I thought I’d share something that I’ve run into before, and that I’ve seen a couple of times now on this forum (most recently in this topic).
If you want to shift the integer n
to the left or right by k
bits, the natural way to do it is simply n << k
or n >> k
. However, this is not the most efficient way, since Julia’s shift operator differs from the native shift operator. On 64-bit CPUs, the shift count is masked with 63, so trying to shift to the left with 65 bits results in shifting to the left with 1 bit. In Julia however, the actual count is used, so shifting to the left with 65 bits will zero the result.
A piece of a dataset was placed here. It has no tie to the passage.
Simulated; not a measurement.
{"formula": "TiMnRhIr", "space_group": "F-43m", "property": "optical response and colour of a metal", "method": {"name": "r²SCAN", "program": "dft", "known_error": "In our tests on 21 metals, its reflectance near 633 nm missed the measured one by 4 percentage points in the median, but by 19 to 28 in copper, TiN and AuAl₂, and in an earlier test by 38 in VN."}, "notes": ["The spectrum is that of independent particles, without local fields or spin–orbit coupling. The free electrons' damping isn't calculated, but taken as 0.1 eV. The transitions between bands are smeared by 0.1 eV, and their lifetimes, which would smooth peaks and dips, are left out.", "A reflectance is a flat surface's at normal incidence, and the colour is that of its mirror reflection in daylight. They and ε are means over polarisations. The film is free-standing and has that mean ε, and the sunlight is AM1.5G. The sphere is far smaller than the wavelength, and a value for a range is a mean over photon energy. The dip is the lowest clear local minimum from 390 to 750 nm, and its place is only rough.", "These are the figures of the magnetic order that is given, and can change much with that order. The plasma energy and colour can be far off if the moments are false.", "The lowest plasmon is taken as the first energy at which ε₁ rises through zero with an ε₂ under 2, or under 5 if that zero is sharp. The strongest peak of energy loss can lie far higher. Over 8 eV ε₁ often grazes zero, so the plasmon can be many eV wide, and another zero could have counted. Its energy hasn't been tested against measurement.", "The remaining notes are on the crystal's structure and ground state.", "r²SCAN can give a metal moments that are too large, or that the real one lacks, and can choose the wrong order."], "values": {"unscreened_plasma_energy_of_free_electrons_eV": 2.82, "lowest_plasmon_eV": 10.47, "interband_onset_eV": null, "reflectance_percent": {"450 nm": 56, "550 nm": 55, "633 nm": 51, "650 nm": 52}, "permittivity_at_633_nm": {"ε1": 8.1, "ε2": 22}, "dip_in_reflectance": {"wavelength_nm": 610, "reflectance_percent": 50}, "interband_ε2": {"0.5 eV": 48, "0.75 eV": 45, "1 eV": 43, "1.25 eV": 32, "1.5 eV": 33, "2 eV": 22, "3 eV": 26, "5 eV": 12}, "colour_CIELAB": {"L*": 79, "a*": -4, "b*": -2, "C*": 5}, "sunlight_absorbed_by_an_opaque_piece_percent": 42, "daylight_through_a_10_nm_film_percent": 16, "absorption_of_a_small_sphere_in_water_um2_per_um3": {"400 to 700 nm": 8.7, "700 to 1350 nm": 3.6}, "mean_interband_ε2_from_800_to_2500_nm": 39}, "structure": {"cell": {"a": 6.132}, "sites": [["Ti", "4a", 0, 0, 0], ["Mn", "4b", 0.5, 0.5, 0.5], ["Rh", "4c", 0.25, 0.25, 0.25], ["Ir", "4d", 0.75, 0.75, 0.75]], "relaxed_in": "r²SCAN", "starting_structure": "a calculated one from the Alexandria database"}, "ground_state": {"method": "r²SCAN", "program": "dft", "energy_above_hull_meV_per_atom": 0, "magnetic_order": "ferromagnetic"}, "notes_on_the_results": {"notes": ["The mean ε₁ first rises through zero at 0.46 eV, but with an ε₂ of 59 that is too damped to count as a plasmon. The lowest zero that is sharp, or has little loss, is the plasmon at 10.47 eV.", "Up to 8 eV, the mean ε₂ of the transitions between bands has a local peak of 33 at 2.4 eV. It is already over 1 at 0.3 eV, the lowest energy that is looked at, so no onset is given. A clear window, in which it stays under 1 just above the plasmon, is looked for only where the plasmon lies under 5 eV.", "Between 0.5 and 5 eV, a small sphere of it in water absorbs with its most prominent peak at 1.92 eV, where its cross-section for each volume is 7.5 μm² per μm³ and ε is 6.8 + 23i. By 5 eV that cross-section has risen further, to 44. The sphere's plasmon needs ε₁ near −3.5 and a small ε₂."]}, "run_times": {"this_property": ["r²SCAN single point with independent-particle optics (4 atoms, 15×15×15 k-mesh, 73 bands, k·p interpolation between the k-points, spin-polarised): 98 s on 4 vCPUs (AMD EPYC)."]}}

This means that Julia’s shift operator doesn’t translate very well to native code:
julia> code_native((n,k) -> n << k, (Int,Int); syntax=:intel)
xor eax, eax
cmp rsi, 63
shlx rcx, rdi, rsi
cmovbe rax, rcx
mov rcx, rsi
neg rcx
cmp rcx, 63
jb L29
mov cl, 63
L29:
test rsi, rsi
sarx rcx, rdi, rcx
cmovs rax, rcx
ret
Luckily, there’s an easy way to improve this; masking the count to 6 bits (n << (k&63)
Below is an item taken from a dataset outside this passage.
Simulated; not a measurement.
{"formula": "Sr2Ir4InSb3", "space_group": "P-4m2", "property": "Mössbauer parameters", "of": {"nucleus": "193Ir"}, "method": {"name": "r²SCAN", "program": "our DFT code", "known_error": "In our tests its isomer shifts missed 7 measured ones by 0.12 mm/s on average, of a range of 2.5, but none was in an alloy."}, "notes": ["The parameters are for atoms at rest. They are calculated with harder PAW data than usual. Velocities are for the γ ray of 73 keV. The splitting has the sign of eQVzz, for the ground level's tabulated quadrupole moment Q of +751 mb (Stone, IAEA, INDC(NDS)-0833, 2021). A site's number counts its element's sites in the structure's order.", "The isomer shift is against Ir metal, from the density at the nucleus by a straight line that is fitted to the measured shifts of 7 sites. So few sites make the known error itself unsure, and five of them are complex ions, which we calculated in salts of our own choice. We have compared this nucleus's splitting with measurement in only one oxide, where they agreed.", "Spin–orbit coupling is left out, which can move the gradients at and beside Ir, In and Sb. In our tests it moved some heavy elements' by next to nothing, and Bi's in Bi₂Se₃ by over half.", "In our repeats, our DFT code's and VASP's largest splittings of this nucleus differed by over a quarter in 8 of 34 crystals."], "structure": {"cell": {"a": 4.455, "c": 11.033}, "sites": [["Sr", "2g", 0, 0.5, 0.2504], ["Ir", "1a", 0, 0, 0], ["Ir", "1b", 0.5, 0.5, 0], ["Ir", "2g", 0, 0.5, 0.6342], ["In", "1c", 0.5, 0.5, 0.5], ["Sb", "1d", 0, 0, 0.5], ["Sb", "2g", 0, 0.5, 0.8677]], "relaxed_in": "r²SCAN", "starting_structure": "a calculated one from the Alexandria database"}, "values": {"sites": {"Ir1": {"isomer_shift_mm_per_s": -1.24}, "Ir2": {"isomer_shift_mm_per_s": -1.24}, "Ir3": {"isomer_shift_mm_per_s": 0.1}}, "mean_isomer_shift_mm_per_s": -0.57}, "ground_state": {"method": "r²SCAN", "program": "our DFT code", "energy_above_hull_meV_per_atom": 27, "magnetic_order": "none"}, "notes_on_the_results": {"notes": ["By Löwdin's projections, Ir1's d orbitals hold 8.22 electrons, and dxy + dx²−y² − (dxz + dyz)/2 − dz² is −0.22, with z along the axis of Vzz; Ir2's d orbitals hold 8.21 electrons, and dxy + dx²−y² − (dxz + dyz)/2 − dz² is −0.15, with z along the axis of Vzz; Ir3's d orbitals hold 8.31 electrons, and dxy + dx²−y² − (dxz + dyz)/2 − dz² is −0.01, with z along the axis of Vzz. These counts move charge from anions to cations, so they compare only between sites with like neighbours, and to about 0.03 electron. A positive imbalance makes Vzz more positive, but uneven p orbitals, which aren't counted, often outweigh it."]}, "run_times": {"this_property": ["Our DFT code, r²SCAN single point with electric field gradients (10 atoms, 1,800 k-points, 800 eV cutoff): 2.1 min on 16 vCPUs (AMD EPYC).", "Our DFT code, r²SCAN single point with electric field gradients (10 atoms, 784 k-points, 800 eV cutoff): 3.5 min on 4 vCPUs (AMD EPYC).", "Our DFT code, r²SCAN single point (10 atoms, 384 k-points): 35 s on 4 vCPUs (AMD EPYC).", "Together these used 51 vCPU-minutes."]}}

) generates efficient native code:
julia> code_native((n,k) -> n << (k&63), (Int,Int); syntax=:intel)
shlx rax, rdi, rsi
ret
A (very artificial) benchmark:
julia> A = rand(0:63, 100_000);
julia> @btime (s = 0; @inbounds @simd for k = 1:length($A); s += k << $A[k]; end; s)
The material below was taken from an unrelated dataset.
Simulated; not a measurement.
{"formula": "ZrCo3Ga2", "space_group": "P-3m1", "property": "magnetic ground state among collinear orders", "method": {"name": "r²SCAN", "program": "dft", "known_error": "On metals of V to Ni other than oxides and halides in our tests, it told rightly whether a magnet has a net moment or is an antiferromagnet in 82 of 96, made strong magnets' net moments 14% too large on average, and gave moments to 13 of 22 that have no magnetic order. Its competing phases and elements may have used any of our builds. Put on one zero, their energies agreed within 0.13 meV per atom in nine of ten, but about one magnetic run in fifty ended in another state."}, "notes": ["The moments are spins alone, and a site's is that within a sphere whose radius is about 0.4 of its atom's shortest bond.", "A label such as Co1 counts that element's sites, in the structure's order.", "r²SCAN puts the magnetic metals Cr, Fe and Co too low in energy beside many of their compounds, so one that has been made can seem unstable, most of all where that element is among its competing phases.", "Plain r²SCAN's moments in the antiferromagnetic metals that we tested were about right where the measured ones are large, but 1 to 2 μB too high where those are about 2 μB or less. Plain r²SCAN also gives moments, small or large, to many metals that have no magnetic order."], "caution": "Some of these results are doubtful; see the notes after them.", "structure": {"cell": {"a": 4.212, "c": 10.331}, "sites": [["Zr", "2d", "1/3", "2/3", 0.1713], ["Co", "2c", 0, 0, 0.2639], ["Co", "2d", "1/3", "2/3", 0.4243], ["Co", "2d", "1/3", "2/3", 0.9161], ["Ga", "1a", 0, 0, 0], ["Ga", "1b", 0, 0, 0.5], ["Ga", "2d", "1/3", "2/3", 0.6643]], "relaxed_in": "r²SCAN", "starting_structure": "a calculated one from the Alexandria database"}, "values": {"magnetic_order": "antiferromagnetic", "kind_of_order_is_decided_in_this_method": true, "net_moment_μB_per_formula_unit": 0.0, "site_moments_μB": {"Co1": [1.12, -1.12], "Co2": [1.0, -1.0], "Co3": [1.21, -1.21]}, "list_of_orders": [{"order": "the ground state's order (spins opposed in 1/3 of the Co2–Co2 pairs at 2.87 Å, 1/3 of the Co1–Co2 pairs at 2.93 Å and 1/3 of the Co3–Co3 pairs at 2.98 Å)", "energy_meV_per_magnetic_atom": -28}, {"order": "spins opposed in 2/3 of the Co2–Co2 pairs at 2.87 Å, 1/3 of the Co1–Co2 pairs at 2.93 Å and 1/3 of the Co3–Co3 pairs at 2.98 Å", "energy_meV_per_magnetic_atom": -13.9}, {"order": "spins opposed in all of the Co2–Co2 pairs at 2.87 Å, none of the Co1–Co2 pairs at 2.93 Å and none of the Co3–Co3 pairs at 2.98 Å", "energy_meV_per_magnetic_atom": -13.0}, {"order": "parallel spins (0.6 to 1.0 μB on Co)", "energy_meV_per_magnetic_atom": 0}]}, "ground_state": {"method": "r²SCAN", "program": "dft", "energy_above_hull_meV_per_atom": 36}, "notes_on_the_results": {"notes": ["By their coarse meshes of k-points, the list's energies can be several meV off.", "Spins are opposed in 1/3 of the Co2–Co2 pairs at 2.89 Å and in 1/3 of the Co1–Co2 pairs at 2.94 Å. The spins form alternating (012) layers, 3.0 Å apart.", "This is the lowest state found from 42 collinear starts. The list's distances and energies, per Co, are from rougher runs with fewer k-points, on the structure relaxed from parallel spins. With the two compared states relaxed and with the full k-points, this state lies 41 meV per Co below parallel spins. The list leaves out further states, from −5.7 up.", "In its magnetic order, a distortion strains the crystal by up to 2.6% and shifts atoms by up to 0.04 Å, which is averaged out in the structure that is given."]}}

42.788 μs (0 allocations: 0 bytes)
-2271119849451809947
julia> @btime (s = 0; @inbounds @simd for k = 1:length($A); s += k << ($A[k] & 63); end; s)
15.195 μs (0 allocations: 0 bytes)
-2271119849451809947
This is unlikely to lead to any major performance improvements in your code (probably not even noticeable), but for anyone micro-optimizing and studying native code, this might be of interest.